R (on the application of G) v Governors of X School 2011 UKSC30

G was a teaching assistant at a school.  He was suspended after allegations concerning a relationship with a 15 year old boy.  At a disciplinary hearing he was not permitted to be represented by a solicitor.  He was summarily dismissed and his dismissal was reported to the Independent Safeguarding Authority so that it could determine whether to place him on a barred list preventing him from working with children.  When his request for legal representation at an appeal against the school’s decision was refused he sought a judicial review of the decision to refuse him legal representation on the basis that it breached his right to a fair trial under Article 6 of the European Convention of Human Rights. 

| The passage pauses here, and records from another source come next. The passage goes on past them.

Machine-learning estimates, not calculations

Task: estimate the surrogate r2SCAN+rVV10 result for Im-3m Mo(110) on Fd-3m PrPt2(110).
Answer: W_sep 3.81 J/m²

Task: estimate the surrogate r2SCAN+rVV10 result for CsCl-type NdZn(111)/cubic TiW(110) [bcc (110)].
Answer: W_sep 3 J/m²

Q: What does surrogate r2SCAN+rVV10 give for fcc Pd(110)/orthorhombic Rb₂P₃(111) (remark: this method failed a lab check: work of separation)?
A: The W_sep is 2.02 J/m².

Task: estimate the surrogate r2SCAN+rVV10 result for orthorhombic PtGe₂(110)/tetragonal CdSnP₂(110) (remark: this method failed a lab check: work of separation).
Answer: W_sep 0.93 J/m²

Task: estimate the surrogate r2SCAN+rVV10 result for WC-type ZrTe(112̄0)/monoclinic Sr₂Ru₃O₁₀(100).
Answer: W_sep 3.66 J/m²

Task: estimate the surrogate r2SCAN+rVV10 result for Pm-3m TmAu(100) on Pm-3m NiAl(110).
Answer: W_sep 2.94 J/m²

Q: What does surrogate r2SCAN+rVV10 give for bcc Mo(110)/tetragonal TlAlF₄(001) (remark: this method failed a lab check: work of separation)?
A: The W_sep is 0.38 J/m².

Q: What does surrogate r2SCAN+rVV10 give for cubic HoTe(100)/rhombohedral CuGaO₂(011̄2) (remark: this method failed a lab check: work of separation)?
A: The W_sep is 1.22 J/m².

Q: What does surrogate r2SCAN+rVV10 give for cubic Mo₃Si(110)/tetragonal W₅Si₃(110)?
A: The W_sep is 5.35 J/m².

Q: What does surrogate r2SCAN+rVV10 give for R-3m Bi(01-12) on I4mm BaSrTi2O6(100) [perovskite (110)] (remark: this method failed a lab check: work of separation)?
A: The W_sep is 0.52 J/m².

Task: estimate the surrogate r2SCAN+rVV10 result for cubic CdS(110)/hexagonal BaAgP(101̄0).
Answer: W_sep 0.62 J/m²

Task: estimate the surrogate r2SCAN+rVV10 result for tetragonal Sn(100)/orthorhombic TlAgTe(001) (remark: this method failed a lab check: work of separation).
Answer: W_sep 0.7 J/m²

Machine-learning estimates, not calculations

According to ML-r2SCAN+rVV10, MnPd (101) [P4/mmm]/Au (100) [Fm-3m] has an interfacial work of separation of 2.86 J/m2. According to ML-r2SCAN+rVV10, ZrNi3 (10-10) [P63/mmc]/CeO2 (111) [Fm-3m] (remark: this method failed a lab check: work of separation) has an interfacial work of separation of 2.16 J/m2.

Estimated by a model fitted to DFT

A pair made of an As-for-Si substitution and Li at an interstitial site in 4H-SiC was studied in estimated HSE06, where its binding energy for As(Si)^• + Li(i)′ ⇌ (As(Si)-Li(i))^× (positive = bound) equals 0.98 eV.
Within ML-estimated HSE06, a pair made of substitutional Ge and substitutional Pd in Si is found to have a binding energy for neutral pair from neutral constituents (positive = bound) of 0.1 eV.
Within estimated HSE06, a pair made of a Ca-for-Al substitution and a N-for-O substitution in theta-Al2O3 is found to have a binding energy for neutral pair from neutral constituents (positive = bound) of 1.41 eV.
Within ML-estimated HSE06, a pair made of a Ba-for-Hf substitution and H at an interstitial site in ferroelectric orthorhombic HfO2 is found to have a binding energy for Fermi level at the host's own trapped hole's level (positive = bound) of 0.24 eV.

The High Court found in his favour and the Court of Appeal dismissed the school’s appeal that he should not be given the right to legal representation.  The school appealed successfully.  The majority of the Supreme Court did not consider there was a sufficient connection between the disciplinary proceedings and the ISA proceedings for Article 6 to apply at the earlier stage.  There was no reason to believe that the ISA would not be able to form its own view of the facts independent from that of the school governors.  If the governors’ determination would not have a substantial influence on the ISA’s decision there was not a sufficient connection between the disciplinary proceedings and the ISA proceedings which determined G’s civil right to practice his profession.  Consequently Article 6 did not apply to the disciplinary proceedings. 

Key point:  Article 6 will be engaged so as to entitle an employee to legal representation at internal disciplinary proceedings with a public employer when, despite not explicitly determining the employee’s career prospects, the outcome of the disciplinary proceedings will have a substantial influence on the subsequent determination of those rights.